The prophet Isaiah (Isaiah 56:1-7) speaks about God’s deliverance of “foreigners”.  Through the prophet, God is telling us that anyone who loves and serves God, anyone who is righteous and just, will benefit from God’s love, mercy, and salvation.

Saint Paul (Romans 11:13-32) speaks of God’s mercy being poured out to the gentiles, reminding us that while it was through the Jews that the world was reconciled, God’s salvation, won for us by Jesus, is now available to all.

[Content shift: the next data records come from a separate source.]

Fm-3m LiF(100) on R3c LiTaO3(11-20) by ML-r2SCAN+rVV10 with HSE06 band edges → valence band offset of LiF with respect to LiTaO₃ -2.04 eV
Fd-3m C(111) on Pna21 LiB3O5(100) by ML-r2SCAN+rVV10 with HSE06 band edges → valence band offset of C with respect to LiB₃O₅ 2.68 eV
orthorhombic Sr₂Ta₂O₇(010)/monoclinic Ba₂ZnO₃(001) stack by ML-r2SCAN+rVV10 with HSE06 band edges → valence band offset of Sr₂Ta₂O₇ with respect to Ba₂ZnO₃ -1.66 eV
hexagonal YCuO₂(112̄0)/half-Heusler YPtSb(110) stack by ML-r2SCAN+rVV10 with HSE06 band edges → valence band offset of YCuO₂ with respect to YPtSb -2.44 eV
trirutile Bi₂MgO₆(110)/cubic InP(110) stack, lattice match 2 by ML-r2SCAN+rVV10 with HSE06 band edges → valence band offset of Bi₂MgO₆ with respect to InP -1.35 eV
tetragonal Cu₂ZnSiTe₄(110)/ferroelectric orthorhombic HfO₂(110) stack by ML-r2SCAN+rVV10 with HSE06 band edges → valence band offset of Cu₂ZnSiTe₄ with respect to HfO₂ 3.27 eV
P3121 Te(10-10) on Fd-3m Si(110) by ML-r2SCAN+rVV10 with HSE06 band edges → valence band offset of Te with respect to Si 0.51 eV
cubic CuCl(110)/rhombohedral InBO₃(101̄4) stack by ML-r2SCAN+rVV10 with HSE06 band edges → valence band offset of CuCl with respect to InBO₃ 2.79 eV
Fm-3m LiCl(100) on F-43m TiNiSn(110), fit 2 by ML-r2SCAN+rVV10 with HSE06 band edges → valence band offset of LiCl with respect to TiNiSn -4.48 eV
trigonal MgI₂(0001)/rhombohedral CaGa₂As₂(202̄5) stack by ML-r2SCAN+rVV10 with HSE06 band edges → valence band offset of MgI₂ with respect to CaGa₂As₂ -3.89 eV
TiO₂(110) [P4₂/mnm]/tetragonal Ca₃BN₃(110) stack, lattice match 2 by ML-r2SCAN+rVV10 with HSE06 band edges → valence band offset of TiO₂ with respect to Ca₃BN₃ -2.85 eV
tetragonal Cu₂ZnSnSe₄(100)/hexagonal AlN(101̄0) stack by ML-r2SCAN+rVV10 with HSE06 band edges → valence band offset of Cu₂ZnSnSe₄ with respect to AlN 2.13 eV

And in today’s gospel (Matthew 15:21-28), we hear how Jesus, moved by the faithful perseverance of a gentile woman, answers her prayer and heals her ailing daughter.  At the outset of this encounter between Jesus and the gentile woman Jesus emphasizes the prominent role that the Jewish people have played in salvation history and affirms that God’s covenant with the Jews is irrevocable.  As this encounter unfolds however we see Jesus revealing God’s larger plan of salvation for all of humanity.  Jesus makes the point that anyone who has faith in God, anyone who perseveres in their faith even amidst uncertainty, anyone who remains faithful to God even when God’s plan for them might seem hard to understand, anyone who remains steadfast no matter what life throws at them – that person will surely benefit from God’s mercy and saving grace.

God offers his love and salvation to all people.  God simply asks us to believe in his saving power, to put our lives in his hands, to live by his law, to trust him.

God offers his love and salvation to all people.  This offer is not dependent on race, nationality, or even specific religious practices.  And what we take away from this is articulated well by Monsignor John Fell of Basking Ridge NJ – “any genuine religious faith must seek to join God’s people together… and all who profess faith in God must make it their mission to share God’s blessing with all of humanity”.

God offers his love and salvation to all people.  This is a gift to us from our benevolent God.  This gift is the foundation for our love and concern for each other, and our outreach to each other.

Today we can recommit ourselves to go forward in a spirit of solidarity, extending God’s gracious gift to all those we encounter.